Now we have to solve,

$$\begin{bmatrix} 3 & 6 \\ 6 & 14 \\ \end{bmatrix} \begin{bmatrix} x_1\\ x_2\\ \end{bmatrix} = \begin{bmatrix} 5\\ 11\\ \end{bmatrix}$$

We can write it as,
$3x_1 + 6x_2 = 5$
$6x_1 + 14x_2 = 11$
By solving we get $x_1=2/3$ and $x_2=1/2$

So our function $f(a_1) = x_1 + a_1 x_2$ becomes,

$$f(a_1) = \frac{2}{3} + \frac{1}{2}a_1$$

Let's take a look at our estimate for our $3$ data points and it's error(which is $a_2 - \hat{a_2}$).

• For $(a_1,a_2)=(1,1)$

  $\hat{a_2} = \frac{2}{3} + \frac{1}{2}(1)=\frac{7}{6}$

  $e_1= 1 - \frac{7}{6} = -\frac{1}{6}$

• For $(a_1,a_2)=(2,2)$

  $\hat{a_2} = \frac{2}{3} + \frac{1}{2}(2)=\frac{5}{3}$

  $e_2= 2 - \frac{5}{3}= \frac{1}{3}$

• For $(a_1,a_2)=(3,2)$

  $\hat{a_2} = \frac{2}{3} + \frac{1}{2}(3)=\frac{13}{6}$

  $e_3= 2 - \frac{13}{6} = -\frac{1}{6}$

Now represent our estimate and errors as vector,

$$\widehat{\mathbb{Y}} = \begin{bmatrix} \frac{7}{6}\\ \\ \frac{5}{3} \\ \\ \frac{13}{6} \\ \end{bmatrix} ,\quad e=\mathbb{Y}-\widehat{\mathbb{Y}} = \begin{bmatrix} -\frac{1}{6}\\ \\ \frac{1}{3} \\ \\ -\frac{1}{6} \\ \end{bmatrix}$$

As we discussed above that $\widehat{\mathbb{Y}}$ is in column space of $\mathbb{A}$ and $\mathbb{Y}-\widehat{\mathbb{Y}}$ is perpendicular to that column space.
We can now see it in this example.
First notice that dot product of $\mathbb{Y}$ and $\mathbb{Y}-\widehat{\mathbb{Y}}$ is $0$.

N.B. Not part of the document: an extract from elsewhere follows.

Simulation summary

Formula, Space group, Case, Theory, Remark, Result, measured
NbMoSSe3, Pmm2, "neutral Mo-on-Nb antisite (next to 6 Se), 24-atom cell", HISS, -, N(E) within ~0.4 eV of EF 0.282 states/eV per atom, -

$$\mathbb{Y}\cdot(\mathbb{Y}-\widehat{\mathbb{Y}})=\mathbb{Y}^T(\mathbb{Y}-\widehat{\mathbb{Y}})=0$$

As we said that $\mathbb{Y}-\widehat{\mathbb{Y}}$ is perpendicular to the whole column space, you can took any linear combinations of the columns of $\mathbb{A}$ it will be perpendicular to $\mathbb{Y}-\widehat{\mathbb{Y}}$.